[Gluster-devel] debugging ping timeouts

Fri Mar 21 09:25:29 UTC 2014

hi,
    I do not think glusterfs at the moment could tell why a ping-timeout happened. And by the time a user learns that such an event happened, client would have disconnected and reconnected, so we can not debug the issue any more. One of the reasons why ping-timeouts may happen is because epoll thread is busy doing something, most probably waiting on a mutex lock.

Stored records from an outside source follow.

Within DFT (r2SCAN), Sc3Fe2Ge4 (space group P-1, #2) is found to have a Bader volume averaged over Sc sites of 11.6 Å^3, a Bader volume averaged over Fe sites of 13.8 Å^3 and a Bader volume averaged over Ge sites of 23.0 Å^3.
Zr4Ga3Ge (space group Pmm2, #25) was studied in DFT (r2SCAN), where its Bader volume averaged over Zr sites equals 16.3 Å^3, its Bader volume averaged over Ga sites equals 21.5 Å^3 and its Bader volume averaged over Ge sites equals 23.2 Å^3.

DFT results

Compound  Symmetry  Method  Result
Cu1 Si4 Ti2  No. 63  DFT (r2SCAN)  r2SCAN electron-phonon resistivity at 300 K in the lowest-resistivity direction 21.59 uOhm cm
BaSn2  P63/mmc  DFT (r2SCAN)  r2SCAN electron-phonon resistivity at 300 K in the lowest-resistivity direction 52.31 uOhm cm
In3 Mg1 Sr1  No. 119  DFT (r2SCAN)  r2SCAN electron-phonon resistivity at 300 K in the lowest-resistivity direction 15.58 uOhm cm
Se3 Y4  No. 65  DFT (r2SCAN)  r2SCAN electron-phonon resistivity at 300 K in the lowest-resistivity direction 62.37 uOhm cm
Au6 Si2 Y1  No. 123  DFT (r2SCAN)  r2SCAN electron-phonon resistivity at 300 K in the lowest-resistivity direction 23.41 uOhm cm; resistivity ratio of the least conductive to the most conductive direction at the r2SCAN level 1.08; electrical resistivity due to phonon scattering at 77 K, calculated with Ziman's formula and the r2SCAN functional 5.20 uOhm cm; temperature coefficient of resistivity (TCR) due to electron-phonon scattering at 300 K, calculated with r2SCAN 0.347 % per K; electron transport lifetime τtr at 300 K (Drude model, r2SCAN) 7.5 fs; ħω_p (r²SCAN) 5.23 eV
Hf2 Zn1  No. 139  DFT (r2SCAN)  r2SCAN electron-phonon resistivity at 300 K in the lowest-resistivity direction 26.26 uOhm cm
Ge3 Si1 Ti4  No. 11  DFT (r2SCAN)  r2SCAN electron-phonon resistivity at 300 K in the lowest-resistivity direction 29.81 uOhm cm
O1 Ti2 Zr1  No. 65  DFT (r2SCAN)  r2SCAN electron-phonon resistivity at 300 K in the lowest-resistivity direction 20.73 uOhm cm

Calculated properties

| formula | symmetry | theory | remark | energy of mixing from CsNa2TaS4 and CsNa2TaSe4 in the I-42m structure [meV/atom] |
|---|---|---|---|---|
| CsNa2TaSe3S | Cm | HSE | - | -0.541 |
| CsNa2TaSe2S2 | Fmm2 | B1WC | doubtful: it includes the strain energy of another functional's geometry | -4.273 |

Calculated properties

compound  space group  system  theory  remark  calculated band-gap energy [eV]
La₂O₂PSbZn₂  P4mm  +1.5% uniaxial strain along [100]  r2SCAN  -  0.24
CuFr₅O₂Te  P4/mmm  -1% biaxial strain in the (110) plane  HISS  -  1.94
In3Ga5Se5S3  P3m1  at 3 GPa  HISS  -  1.80
SnCdTe2  P3m1  -  WC  doubtful: the gap is so narrow that the bands may be crossed or inverted  0.07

DFT results

ordered Ge2.5Si2.5C in P1, #1, neutral V_Ge (site 1 of 5), 48-atom supercell, elemental reference states | DFT (r2SCAN) | defect formation energy 0.29 eV
Rb3NbSeSTe2 in Cm, #8 | DFT-PBEsol | ⟨ε_∞⟩ 4.636 | directionally averaged long-wavelength refractive index 2.153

Compound, Case, Theory, Remark, Initial-state oxygen 1s core-electron binding energy minus its mean value in the film without defects [eV], Initial-state ΔBE(O 1s) vs. the same atom without the defect [eV]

So I am thinking may be we should add some extra information before and after acquiring locks and duration of critical section executions and report them at the time of disconnect.

pseudo code:

PTHREAD_MUTEX_LOCK(lock) {
     get the current time to T1;
     pthread_mutex_lock (lock);
     get the current time T2;
     if T2-T2 is greather than already recorded time update it //may be we should also remember the xlator in which it happened.
}

PTHREAD_MUTEX_UNLOCK(lock) {
     get the current time to T3;
     pthread_mutex_unlock (lock);
     if T3-T2 is greather than already recorded time update it
}

Something similar should be done for spin_locks as well.

When a disconnect event comes this information will be logged along with disconnect messages.

If you could think of anything else please add it to the thread and we will make a call after a while to see what all can be done to debug such issues further.

Pranith